Web Scale Software Challenges for Lay Folk

An Example

This post grew out of a chat with Jae Sinnett, a great jazz drummer, composer, band leader, and music educator here in Tidewater Virginia. Jae likes to write essays about jazz music and the joys and trials of being a working jazz musician. He publishes these on Facebook and he writes well and at length. But Jae’s essays often come out as a single block of text with the paragraph breaks missing.

Thinking Jae had not discovered the secret sauce for getting Facebook to create a paragraph break, I commented on a recent essay to describe the shift-return technique. It turned out that Jae knew this technique but that it worked or failed at random. What could be going on?

Who would think the users would …

Facebook came into being at Harvard to help students get to know each other and to coordinate campus activities. Users made short posts and met at a local watering hole or activity for long for interaction.

Since then, Facebook has evolved to allow open membership to share content with scattered friends and family and to form global communities of interest like the several Greyhound groups. So there’s been a bit of mission creep. And some members like WHRV radio presenter and jazz musician Jae Sinnett, write significant essays of several paragraphs. Is writing of paragraphs intended to be a feature of the Facebook post editor? Who knows?

Move fast and break stuff

That’s the Facebook way. Get to market quickly and fix it in the mix. Mark Zuckerburg gives his engineers permission to try things and to make mistakes. He wants them to innovate and it is ok for the occasional goof to enter production.

But Facebook Works at “Internet Scale”

I’m web master for two small non-profits whose sites run on shared hosting services. One host, one database instance, and one set of site modules and media files. I don’t have a lot to keep straight. And I have enough troubles with shared hosting services whose provisioning levels and service standards did not grow to support WordPress and Drupal. But at Internet scale things are different.

Internet scale applications like Facebook, Twitter, and Google Search or YouTube have massive infrastructure to service the request rates. Assuming a three layer architecture with a UI service, application services, and database services, multiple instances of each are required to respond to the posts and queries of millions of concurrent users.

Design Issues

Interface design matters. The protocols between services must be well defined and accurately implemented to allow the services to interact correctly while the internal implementation is being refined.

Services must have well understood semantics and those semantics must be correctly implemented and the results returned using the agreed-upon interface protocol. When the protocol changes with time, the client must indicate the version it needs and the servers responding must use that version. The request distribution mechanism must route a client request to a compatible instance of the service.
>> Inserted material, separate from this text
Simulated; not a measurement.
{"material": "amorphous SiO₂/largely crystalline HfO₂ with an oxide layer of 75% Pb and 25% Ta", "family": "dipole layers between amorphous silica and largely crystalline hafnia", "design": {"dopant": "Pb", "codopant": "Ta", "share": 25}, "added_cations_1e14_per_cm2": {"Pb": 5.44, "Ta": 1.81}, "method": "Learned potentials made this structure. NEP89 quenched the two films, and PET-MAD relaxed them, and then, with every mass set to 25 u, melted the middle of the stack at 5000 K, held it at 3200 K for 4.5 ps, cooled it to 1400 K in 9 ps and then to 100 K, and relaxed it. r²SCAN at 500 eV (PAW, Γ point, dipole correction) then relaxed it for up to 12 steps, towards 0.12 eV/Å. Atoms tagged 0 stayed where the potentials put them, and those tagged 2 moved as one body. The undoped stacks' and crystalline oxides' values were calculated beforehand in the DFT code, with the same PAW files. A threshold shift is the vacuum step of a blank, which is the same stack with a layer of HfO₂, less this stack's.", "check_against_measurements": "This method missed its check: for six elements, differences between mean shifts were 0.32 V off, where 0.25 was allowed and predicting no change gives 0.44. That supports a large change's direction, and not its size. The other quantities are unchecked. No measured shift was compared for Pb.", "limits": "There is no silicon channel, gate metal or fixed charge, and the layer was put at the interface by hand. The potentials have no explicit long-range electrostatics. PET-MAD's energies favour large dipoles more than r²SCAN's do, so it probably exaggerates differences between layers. The slab's free faces can set its gap. The melt's height is fixed by an assumed volume for each oxide, which the added thickness mostly repeats.", "note": "This is one small glass. Its step scatters from glass to glass by 0.6 to 1.2 V, depending on the layer, so only the mean of many is a prediction. A state's shares are as the DFT code divides it among the atoms, and another division would give other shares.", "zero_of_the_shifts": "The blank only adds HfO₂ to HfO₂, which should shift nothing, yet its vacuum step lies 0.26 ± 0.05 V from that of the stack with no layer, for an unknown cause. So the zero of these shifts is unsure by about that much, and those from the blank were mostly more negative than the measured ones.", "threshold_shift_of_all_cells_V": {"mean": -0.718, "standard_error": 0.073, "cells": 128, "mean_from_the_stack_with_no_layer": -0.453}, "r2SCAN": {"vacuum_step_hafnia_less_silica_eV": -0.843, "slab_gap_eV": 3.64, "highest_filled_state_shares": {"O": 0.94, "Si": 0.01, "Hf": 0.05, "Ta": 0.0, "Pb": 0.0}, "lowest_empty_state_shares": {"O": 0.42, "Si": 0.03, "Hf": 0.06, "Ta": 0.01, "Pb": 0.48}, "threshold_shift_V": -0.522, "largest_force_left_eV_per_angstrom": 0.087, "dopants": {"Pb": {"effective_coordination_number": 3.34, "oxygen_bond_angstrom": 2.363, "share_of_its_oxygens_on_Si": 0.86, "share_of_its_oxygens_on_Hf": 0.21}, "Ta": {"effective_coordination_number": 4.74, "oxygen_bond_angstrom": 1.916, "share_of_its_oxygens_on_Si": 0.36, "share_of_its_oxygens_on_Hf": 0.64}}, "Si_O_Si_bridges": 38, "oxygens_on_one_Si": 20, "O_O_bonds": 0}, "structure_from_the_learned_potentials": {"cell_angstrom": [10.5, 10.5, 30.0], "elements": "O O O O O Si Si O Si Si Si Si O O O O O O Si O O O Si O Si Si O Si Si O O O O O O Si O O O O Si O O O O Si Si Si O O O Si Si Si O O O O O O O Si O O O Si O O Si Si O O Hf O O O Hf Hf O O O O Hf O O Hf O O Hf O Hf O O O Hf O O O O O Hf Hf O O O O O O O Hf O O O O O O O Hf Hf Hf Hf O O O O O Hf O O Hf Hf O O Hf Hf O O Hf Hf O Hf Hf O O O O O O Ta Pb O O O Pb Pb Ta O Pb O O O Pb Pb", "tags": "0001110111010010110000111011001110100011000101001010110000100111100011111221121121211121112222111222211222222112111211222111222222121121121112211111111111111111111", "positions_angstrom": [[0.65, 7.372, 8.865], [7.923, 1.244, 9.094], [8.606, 9.774, 6.081], [0.68, 7.519, 13.315], [9.488, 9.47, 13.551], [8.083, 6.479, 10.166], [7.054, 9.508, 6.524], [9.362, 10.156, 16.201], [8.07, 2.827, 9.433], [9.297, 0.652, 17.543], [3.577, 5.791, 7.456], [1.897, 3.967, 16.608], [9.646, 9.429, 8.389], [1.666, 3.479, 5.529], [8.846, 7.897, 10.337], [0.365, 2.667, 7.627], [10.124, 4.523, 12.488], [2.898, 2.016, 13.189], [6.63, 6.561, 7.259], [2.725, 1.775, 7.151], [2.504, 6.864, 6.857], [7.392, 6.573, 8.704], [5.278, 2.568, 10.578], [1.463, 10.167, 13.122], [6.1, 0.019, 14.794], [6.426, 0.661, 8.831], [8.086, 7.051, 14.525], [10.199, 4.322, 10.896], [10.016, 9.482, 6.821], [9.395, 3.806, 5.756], [9.405, 2.936, 10.398], [9.335, 5.421, 10.094], [5.601, 6.414, 14.396], [0.58, 0.2, 6.638], [5.006, 1.138, 18.777], [1.262, 1.297, 7.64], [8.175, 3.65, 8.069], [7.003, 2.709, 5.83], [6.669, 3.311, 10.124], [3.885, 3.254, 10.021], [0.353, 3.848, 6.48], [1.536, 0.612, 9.069], [5.041, 6.431, 7.548], [5.501, 0.968, 10.16], [3.737, 4.37, 6.71], [4.531, 2.223, 13.519], [5.783, 1.675, 6.139], [3.136, 2.977, 6.145], [6.205, 8.927, 14.469], [4.432, 2.27, 5.412], [5.24, 2.748, 12.162], [7.929, 3.869, 6.483], [2.916, 4.591, 10.264], [0.379, 9.003, 12.757], [6.676, 9.743, 8.097], [6.801, 7.912, 6.354], [5.627, 1.62, 7.774], [6.175, 0.134, 5.698], [2.553, 0.302, 15.712], [0.434, 5.36, 7.097], [0.163, 8.031, 6.404], [10.174, 8.479, 9.632], [0.334, 9.176, 11.032], [5.484, 0.225, 16.252], [4.764, 3.245, 14.692], [0.928, 6.899, 7.31], [2.892, 5.455, 8.888], [7.207, 5.324, 6.372], [6.623, 7.486, 15.133], [9.137, 0.16, 14.639], [1.307, 4.12, 10.499], [7.6, 0.646, 14.541], [10.287, 7.726, 19.364], [1.558, 0.103, 22.575], [10.302, 8.208, 24.585], [9.496, 2.135, 17.007], [3.815, 10.311, 17.279], [3.305, 1.52, 23.058], [0.674, 4.172, 17.617], [1.39, 8.819, 19.005], [6.806, 0.15, 24.53], [10.308, 6.477, 20.982], [10.303, 6.768, 23.061], [2.412, 5.28, 15.797], [10.212, 0.174, 18.768], [8.66, 10.385, 20.358], [5.053, 7.883, 22.771], [9.387, 4.996, 15.617], [6.786, 2.36, 18.73], [1.558, 6.358, 19.058], [5.054, 9.356, 24.16], [8.565, 5.355, 22.576], [3.304, 0.151, 24.531], [8.551, 7.881, 22.774], [1.378, 10.475, 20.28], [3.263, 1.358, 20.959], [6.814, 9.123, 20.54], [6.8, 8.209, 24.588], [5.054, 2.634, 22.768], [6.806, 5.399, 24.53], [5.054, 4.106, 24.158], [3.489, 2.427, 19.243], [0.126, 4.027, 20.532], [10.307, 5.4, 24.535], [3.304, 5.401, 24.533], [3.305, 8.211, 24.586], [8.565, 0.103, 22.576], [1.556, 5.353, 22.576], [10.306, 0.149, 24.533], [9.163, 4.073, 17.375], [8.549, 8.508, 18.807], [8.554, 2.632, 22.773], [5.331, 3.566, 19.557], [10.281, 1.162, 20.999], [3.03, 4.09, 20.377], [1.554, 7.881, 22.775], [7.102, 3.524, 17.177], [4.944, 5.291, 20.462], [3.303, 6.771, 23.06], [6.802, 6.77, 23.061], [1.554, 9.356, 24.161], [8.313, 3.393, 19.482], [6.83, 1.24, 20.828], [3.23, 8.475, 17.212], [5.059, 0.107, 22.575], [10.306, 2.959, 24.582], [8.555, 9.355, 24.16], [6.802, 2.96, 24.584], [1.557, 2.632, 22.771], [1.557, 4.105, 24.16], [8.766, 5.004, 20.471], [3.306, 2.959, 24.585], [6.879, 6.132, 20.644], [6.637, 7.818, 18.816], [6.803, 1.522, 23.06], [3.289, 6.527, 20.97], [9.102, 5.858, 18.685], [8.558, 4.105, 24.16], [5.183, 10.331, 20.469], [6.651, 7.506, 16.765], [3.202, 7.848, 19.11], [10.306, 1.518, 23.059], [5.055, 5.356, 22.574], [4.912, 6.519, 18.912], [5.097, 9.113, 18.72], [1.546, 2.866, 15.427], [5.105, 0.711, 13.723], [10.194, 9.095, 20.841], [1.663, 1.249, 14.458], [5.166, 7.04, 12.179], [3.421, 5.43, 11.546], [7.854, 0.619, 18.387], [3.171, 3.388, 17.475], [4.881, 4.833, 16.238], [10.013, 7.22, 15.584], [1.518, 5.201, 20.551], [10.219, 1.314, 14.298], [1.002, 1.225, 11.0], [3.328, 9.319, 20.518], [2.433, 0.812, 18.567], [7.08, 6.181, 11.383], [8.091, 4.76, 13.765], [1.772, 5.344, 13.474]]}, "structure_after_r2SCAN": {"cell_angstrom": [10.5, 10.5, 30.0], "elements": "O O O O O Si Si O Si Si Si Si O O O O O O Si O O O Si O Si Si O Si Si O O O O O O Si O O O O Si O O O O Si Si Si O O O Si Si Si O O O O O O O Si O O O Si O O Si Si O O Hf O O O Hf Hf O O O O Hf O O Hf O O Hf O Hf O O O Hf O O O O O Hf Hf O O O O O O O Hf O O O O O O O Hf Hf Hf Hf O O O O O Hf O O Hf Hf O O Hf Hf O O Hf Hf O Hf Hf O O O O O O Ta Pb O O O Pb Pb Ta O Pb O O O Pb Pb", "tags": "0001110111010010110000111011001110100011000101001010110000100111100011111221121121211121112222111222211222222112111211222111222222121121121112211111111111111111111", "positions_angstrom": [[0.65, 7.372, 8.865], [7.923, 1.244, 9.094], [8.606, 9.774, 6.081], [0.689, 7.374, 13.183], [9.468, 9.326, 13.28], [8.126, 6.436, 10.138], [7.054, 9.508, 6.524], [9.342, 9.952, 15.88], [8.063, 2.823, 9.422], [9.324, 0.424, 17.233], [3.577, 5.791, 7.456], [1.916, 3.817, 16.384], [9.646, 9.429, 8.389], [1.666, 3.479, 5.529], [8.845, 7.874, 10.328], [0.365, 2.667, 7.627], [10.116, 4.496, 12.396], [2.889, 1.843, 12.944], [6.63, 6.561, 7.259], [2.725, 1.775, 7.151], [2.504, 6.864, 6.857], [7.392, 6.573, 8.704], [5.275, 2.556, 10.537], [1.49, 10.0, 13.025], [6.112, -0.177, 14.464], [6.426, 0.661, 8.831], [8.103, 6.869, 14.237], [10.226, 4.305, 10.813], [10.016, 9.482, 6.821], [9.395, 3.806, 5.756], [9.404, 2.93, 10.356], [9.405, 5.42, 9.99], [5.608, 6.226, 14.157], [0.58, 0.2, 6.638], [5.031, 0.889, 18.431], [1.262, 1.297, 7.64], [8.175, 3.65, 8.069], [7.003, 2.709, 5.83], [6.664, 3.306, 10.101], [3.896, 3.219, 9.938], [0.353, 3.848, 6.48], [1.536, 0.612, 9.069], [5.041, 6.431, 7.548], [5.504, 0.954, 10.15], [3.737, 4.37, 6.71], [4.501, 2.024, 13.364], [5.783, 1.675, 6.139], [3.136, 2.977, 6.145], [6.236, 8.729, 14.155], [4.432, 2.27, 5.412], [5.228, 2.755, 12.117], [7.929, 3.869, 6.483], [2.928, 4.535, 10.224], [0.408, 8.855, 12.626], [6.676, 9.743, 8.097], [6.801, 7.912, 6.354], [5.627, 1.62, 7.774], [6.175, 0.134, 5.698], [2.577, 0.23, 15.484], [0.434, 5.36, 7.097], [0.163, 8.031, 6.404], [10.161, 8.453, 9.602], [0.395, 9.11, 10.937], [5.512, 0.016, 15.925], [4.663, 2.883, 14.666], [0.928, 6.899, 7.31], [2.892, 5.455, 8.888], [7.207, 5.324, 6.372], [6.648, 7.298, 14.855], [9.124, 0.017, 14.348], [1.326, 4.065, 10.435], [7.59, 0.492, 14.209], [10.313, 7.484, 19.005], [1.581, -0.169, 22.217], [10.326, 7.936, 24.228], [9.562, 1.906, 16.711], [3.859, 10.097, 16.969], [3.329, 1.247, 22.701], [0.681, 3.948, 17.387], [1.418, 8.567, 18.643], [6.83, -0.122, 24.172], [10.331, 6.227, 20.622], [10.327, 6.496, 22.704], [2.454, 5.169, 15.663], [10.247, -0.108, 18.421], [8.69, 10.12, 20.021], [5.077, 7.61, 22.414], [9.398, 4.824, 15.363], [6.801, 2.11, 18.39], [1.589, 6.108, 18.702], [5.078, 9.084, 23.802], [8.589, 5.082, 22.218], [3.328, -0.122, 24.174], [8.575, 7.608, 22.416], [1.405, 10.209, 19.927], [3.308, 1.085, 20.616], [6.843, 8.86, 20.228], [6.824, 7.936, 24.23], [5.078, 2.362, 22.41], [6.829, 5.127, 24.173], [5.078, 3.833, 23.801], [3.518, 2.179, 18.932], [0.122, 3.782, 20.202], [10.331, 5.127, 24.178], [3.328, 5.128, 24.175], [3.329, 7.938, 24.228], [8.589, -0.17, 22.218], [1.58, 5.08, 22.218], [10.33, -0.124, 24.175], [9.177, 3.844, 17.075], [8.572, 8.281, 18.481], [8.578, 2.359, 22.415], [5.35, 3.323, 19.204], [10.308, 0.905, 20.635], [3.048, 3.834, 20.053], [1.577, 7.609, 22.417], [7.14, 3.253, 16.825], [4.948, 5.042, 20.111], [3.326, 6.498, 22.703], [6.826, 6.498, 22.704], [1.578, 9.083, 23.803], [8.314, 3.16, 19.146], [6.846, 0.985, 20.474], [3.28, 8.269, 16.855], [5.083, -0.165, 22.217], [10.33, 2.686, 24.225], [8.578, 9.082, 23.803], [6.826, 2.688, 24.227], [1.581, 2.359, 22.414], [1.58, 3.832, 23.802], [8.781, 4.764, 20.135], [3.33, 2.687, 24.227], [6.888, 5.9, 20.3], [6.669, 7.556, 18.537], [6.827, 1.249, 22.702], [3.307, 6.271, 20.608], [9.091, 5.628, 18.349], [8.582, 3.832, 23.802], [5.208, 10.073, 20.126], [6.7, 7.298, 16.474], [3.22, 7.594, 18.74], [10.33, 1.246, 22.701], [5.079, 5.083, 22.216], [4.93, 6.253, 18.55], [5.142, 8.859, 18.395], [1.521, 2.811, 15.133], [5.105, 0.504, 13.393], [10.232, 8.832, 20.493], [1.648, 1.142, 14.249], [5.184, 6.94, 12.021], [3.45, 5.341, 11.51], [7.886, 0.386, 18.065], [3.18, 3.185, 17.209], [4.936, 4.616, 16.022], [9.97, 7.046, 15.387], [1.527, 4.942, 20.191], [10.198, 1.184, 14.032], [0.909, 1.154, 10.987], [3.355, 9.052, 20.156], [2.46, 0.573, 18.249], [7.151, 6.051, 11.342], [8.053, 4.59, 13.524], [1.791, 5.197, 13.394]]}, "run_times": ["melt and quench of 2 cells with the learned potential PET-MAD, 64 runs (163 atoms): 2,686 to 6,185 s each on 4 vCPUs (AMD EPYC).", "r²SCAN relaxation, 128 runs (163 atoms): 104 to 767 s each on 16 vCPUs (AMD EPYC, Intel Xeon).", "HSE06 single point, 4 runs (163 atoms): 394 to 766 s each on 16 vCPUs (AMD EPYC, Intel Xeon)."]}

We’ll see why this is next.

Version Mix and Match

Second, change happens, so when an application changes, Facebook or Google must literally replace 100,000 copies while continuing to provide service. This happens as a “rolling upgrade” so there is always a mix of generations of each client and each service running in an Internet scale distributed application. Any client must be able to work with any of several versions of a service and to retry with a different instance if an incompatible instance responds to a request. In an Internet scale cluster, there are no neat one to one relationships between clients and servers.
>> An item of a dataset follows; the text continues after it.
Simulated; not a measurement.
{"formula": "Ba3Zn8", "space_group": "Immm", "property": "Bader charges", "method": {"name": "r²SCAN, with Bader's analysis of the density", "program": "our DFT code", "known_error": "In our tests on over 100 crystals, our DFT code's and VASP's mean charges of an element differed by 0.01 e in the median, and by about 0.3 e at most, in perchlorates, where our DFT code's match a calculation with all the electrons."}, "notes": ["Sites are numbered by element in the order of the structure's list, and are given only where an element's atoms differ by 0.05 e or more.", "A Bader charge is not an oxidation state: in a salt it's usually smaller, and in an alloy it also counts how the atoms share the space.", "Our own script averages the atoms' charges, and gives any maximum of the density on a bond between two like atoms of a non-metal or metalloid to those atoms.", "Electrons between the atoms, as in an electride, count as an atom's unless the density has a maximum there."], "values": {"mean_charges_e": {"Ba": 1.18, "Zn": -0.44}, "charges_of_unlike_sites_e": {"Zn1": -0.25, "Zn2": -0.58, "Zn3": -0.53, "Zn4": -0.42}, "mean_basin_volumes_Å3": {"Ba": 28.8, "Zn": 24.0}}, "structure": {"cell": {"a": 4.556, "b": 4.562, "c": 26.802}, "sites": [["Ba", "2a", 0, 0, 0], ["Ba", "4j", 0.5, 0, 0.3479], ["Zn", "4i", 0, 0, 0.2494], ["Zn", "4i", 0, 0, 0.4492], ["Zn", "4j", 0.5, 0, 0.1013], ["Zn", "4j", 0.5, 0, 0.2024]], "relaxed_in": "r²SCAN", "starting_structure": "a calculated one from the Alexandria database"}, "ground_state": {"method": "r²SCAN", "program": "our DFT code", "energy_above_hull_meV_per_atom": 43, "magnetic_order": "none"}, "run_times": {"this_property": ["Our DFT code, r²SCAN single point with Bader charges (11 atoms, 324 k-points): 56 s on 4 vCPUs (AMD EPYC)."]}}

-12.009], [1.663, 4.42, -11.882], [-6.496, 8.803, -11.878], [-5.94, 12.206, -11.864], [-1.879, 3.634, -11.92], [-10.221, 10.432, -10.466], [-10.326, 14.593, -10.422], [-6.307, 6.583, -10.253], [-1.905, 5.906, -10.322], [2.146, 6.111, -9.911], [-6.221, 10.487, -9.892], [-8.216, 14.543, -8.803], [-4.104, 6.228, -8.711], [0.188, 2.065, -8.582], [-8.407, 10.426, -8.542], [-4.058, 10.373, -8.502], [-0.031, 6.245, -8.519], [-4.154, 12.481, -7.196], [-8.332, 12.546, -7.285], [-0.023, 8.377, -7.252], [-4.09, 8.232, -7.247], [0.058, -0.048, -7.308], [0.024, 4.136, -7.207], [-6.26, 12.473, -5.917], [-10.377, 12.469, -5.909], [-2.059, 8.312, -5.882], [-6.196, 8.315, -5.92], [2.135, 4.15, -5.927], [-2.084, 4.152, -5.917], [-6.233, 10.389, -4.298], [-6.233, 14.545, -4.298], [-2.078, 6.233, -4.298], [-6.233, 6.233, -4.298], [2.078, 2.078, -4.298], [2.078, 6.233, -4.298], [-4.156, 10.389, -2.695], [-8.311, 10.389, -2.695], [0.0, 6.233, -2.695], [-4.156, 6.233, -2.695], [-8.311, 14.545, -2.695], [0.0, 2.078, -2.695], [-4.156, 12.467, -1.348], [-8.311, 12.467, -1.348], [0.0, 8.311, -1.348], [-4.156, 8.311, -1.348], [0.0, 0.0, -1.348], [0.0, 4.156, -1.348], [-6.233, 12.467, 0.0], [-10.389, 12.467, 0.0], [-2.078, 8.311, 0.0], [-6.233, 8.311, 0.0], [2.078, 4.156, 0.0], [-2.078, 4.156, 0.0], [-6.233, 10.389, 1.603], [-6.233, 14.545, 1.603], [-2.078, 6.233, 1.603], [-6.233, 6.233, 1.603], [2.078, 2.078, 1.603], [2.078, 6.233, 1.603], [-4.156, 10.389, 3.206], [-8.311, 10.389, 3.206], [0.0, 6.233, 3.206], [-4.156, 6.233, 3.206], [-8.311, 14.545, 3.206], [0.0, 2.078, 3.206], [-4.156, 12.467, 4.554], [-8.311, 12.467, 4.554], [0.0, 8.311, 4.554], [-4.156, 8.311, 4.554], [0.0, 0.0, 4.554], [0.0, 4.156, 4.554], [-6.251, 12.519, 5.883], [-10.4, 12.5, 5.927], [-2.086, 8.366, 5.919], [-6.216, 8.271, 5.882], [2.099, 4.104, 5.882], [-2.09, 4.21, 5.879], [-1.893, 2.081, 7.387], [-6.08, 10.397, 7.402], [-2.103, 6.29, 7.513], [-6.284, 14.58, 7.542], [-2.184, 10.417, 7.608], [1.985, 2.088, 7.61], [0.108, 6.078, 8.892], [-8.229, 10.211, 8.92], [-4.177, 6.118, 9.198], [-8.357, 14.386, 9.242], [-4.22, 10.188, 9.208], [-0.049, 1.885, 9.21], [-3.793, 3.932, 10.189], [-8.087, 12.191, 10.286], [-4.171, 12.351, 10.326], [0.065, 4.059, 10.305], [-4.511, 6.995, 11.498], [-8.797, 15.218, 11.547], [2.003, 4.59, 11.771], [-6.379, 8.598, 11.826], [-6.182, 12.225, 11.922], [-1.918, 4.092, 11.903], [-3.127, 9.322, 12.056], [-11.211, 13.847, 12.096], [-9.456, 11.295, 12.128], [-0.893, 7.375, 12.141], [0.109, 3.928, 13.501], [-8.288, 8.508, 13.529], [1.964, 6.308, 13.572], [-5.973, 10.371, 13.594], [-5.18, 5.295, 13.63], [-11.396, 11.594, 13.626], [-2.964, 7.183, 13.615], [-9.124, 13.47, 13.637], [2.612, 3.667, 14.301], [-5.674, 7.786, 14.323], [-6.692, 12.996, 14.398], [-2.506, 4.683, 14.388], [-3.633, 9.878, 14.487], [0.578, 1.585, 14.528], [-8.738, 10.851, 14.501], [-0.399, 6.746, 14.507], [-7.482, 7.611, 15.248], [-0.684, 4.844, 15.248], [-9.996, 14.308, 15.292], [-1.316, 1.29, 15.27], [-3.84, 8.008, 15.296], [-4.354, 4.455, 15.32], [-10.609, 10.674, 15.314], [-6.862, 11.164, 15.295], [-2.021, 8.378, 16.29], [-10.236, 12.482, 16.286], [-0.951, 3.095, 16.299], [-7.12, 9.368, 16.293], [1.078, 5.216, 16.297], [-8.233, 14.63, 16.308], [-5.097, 11.524, 16.311], [-4.035, 6.236, 16.304], [-3.562, 3.593, 17.122], [-6.67, 6.743, 17.095], [-9.776, 9.852, 17.13], [-0.447, 0.497, 17.101], [-1.522, 5.72, 17.092], [-4.637, 8.849, 17.114], [-7.724, 11.969, 17.106], [1.588, 2.611, 17.108], [-1.222, 7.554, 18.05], [-4.304, 10.675, 18.064], [-7.433, 13.799, 18.059], [1.909, 4.433, 18.065], [-1.739, 3.935, 18.069], [-4.85, 7.045, 18.064], [-7.943, 10.164, 18.058], [-11.078, 13.27, 18.046], [-2.052, 2.097, 19.001], [-5.162, 5.212, 19.013], [-8.262, 8.334, 19.027], [-11.382, 11.453, 19.013], [0.072, 4.123, 19.011], [-3.035, 7.238, 19.021], [-6.132, 10.366, 19.024], [-9.263, 13.481, 19.008], [-0.428, 6.757, 19.85], [-3.528, 9.868, 19.853], [-6.637, 12.99, 19.842], [2.7, 3.646, 19.84], [-2.541, 4.716, 19.858], [-5.637, 7.83, 19.852], [-8.752, 10.949, 19.84], [0.58, 1.602, 19.829], [-4.367, 4.406, 20.803], [-7.467, 7.517, 20.802], [-10.59, 10.644, 20.779], [-1.247, 1.3, 20.778], [-0.731, 4.931, 20.795], [-3.835, 8.033, 20.807], [-6.946, 11.156, 20.793], [-10.073, 14.28, 20.772], [1.101, 5.239, 21.73], [-2.014, 8.339, 21.761], [-5.121, 11.46, 21.747], [-8.24, 14.584, 21.726], [-0.953, 3.126, 21.74], [-4.062, 6.23, 21.77], [-7.16, 9.345, 21.746], [-10.292, 12.478, 21.714], [-3.556, 3.609, 22.584], [-6.669, 6.727, 22.595], [-9.768, 9.854, 22.547], [-0.438, 0.505, 22.549], [-1.518, 5.738, 22.595], [-4.632, 8.848, 22.592], [-7.748, 11.966, 22.552], [1.605, 2.635, 22.535], [-1.204, 7.556, 23.567], [-4.315, 10.662, 23.553], [-7.426, 13.798, 23.49], [1.903, 4.468, 23.512], [-1.73, 3.913, 23.544], [-4.841, 7.042, 23.562], [-7.938, 10.172, 23.518], [-11.086, 13.3, 23.502], [-2.02, 2.088, 24.509], [-5.146, 5.207, 24.496], [-8.272, 8.344, 24.451], [-11.36, 11.456, 24.417], [0.088, 4.123, 24.465], [-3.038, 7.253, 24.514], [-6.146, 10.394, 24.501], [-9.265, 13.504, 24.416]]}}], "notes_on_the_results": {"notes": ["in cell 1 the two interfaces together are rich in the semiconductor's anions, as the search could choose among a face's endings and add atoms; a real contact with fewer to draw on could have another barrier", "the search could add or remove atoms at the chemical potentials given, as if from a reservoir, and the interface energy includes what that gained; had the two crystals been their only source, with pure elements left over or the alloy's proportions shifted, the same cells would give 2.02 J/m², or less if those elements reacted in turn", "along (001) this ordered alloy is a stack of pure planes, and the search tried only three of each face's four endings, so which parent compound's layer meets the contact, and a surplus of up to a plane, may come from that limit or from only a slight preference"]}, "run_times": ["structure search with the learned potential PET-MAD (241 atoms): 1,973 s on 16 vCPUs (AMD EPYC).", "r²SCAN relaxation in our DFT code (241 atoms): 439 s on 60 vCPUs (AMD EPYC).", "r²SCAN single point in our DFT code (241 atoms): 512 s on 60 vCPUs (AMD EPYC)."]}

Testing Becomes an M times N Problem

Each client has to be tested with each service that it uses to confirm that each is implementing the protocol correctly and semantics of the request are as expected. The testing problem becomes more complex because each client must be tested with each version expected to be active in the rolling upgrade environment.

Deployment Issues

Verified software must be distributed to each host that is to run it. This requires accurate configuration management recipes and that any update failures be retried after the cause has been corrected.

Problems Present Randomly

Because everything is mixed and matched dynamically, visible problems can occur randomly. Each user request is processed independently but a sequence of requests may interact through stored data in the content database. It is entirely possible that a different combination of program versions will respond to each of several post requests that originate from a user. This could explain why paragraphs are preserved in some of Jae’s posts but not in others. All it takes is for two different versions of a program, one that preserves paragraphs and another that does not to respond to the posts.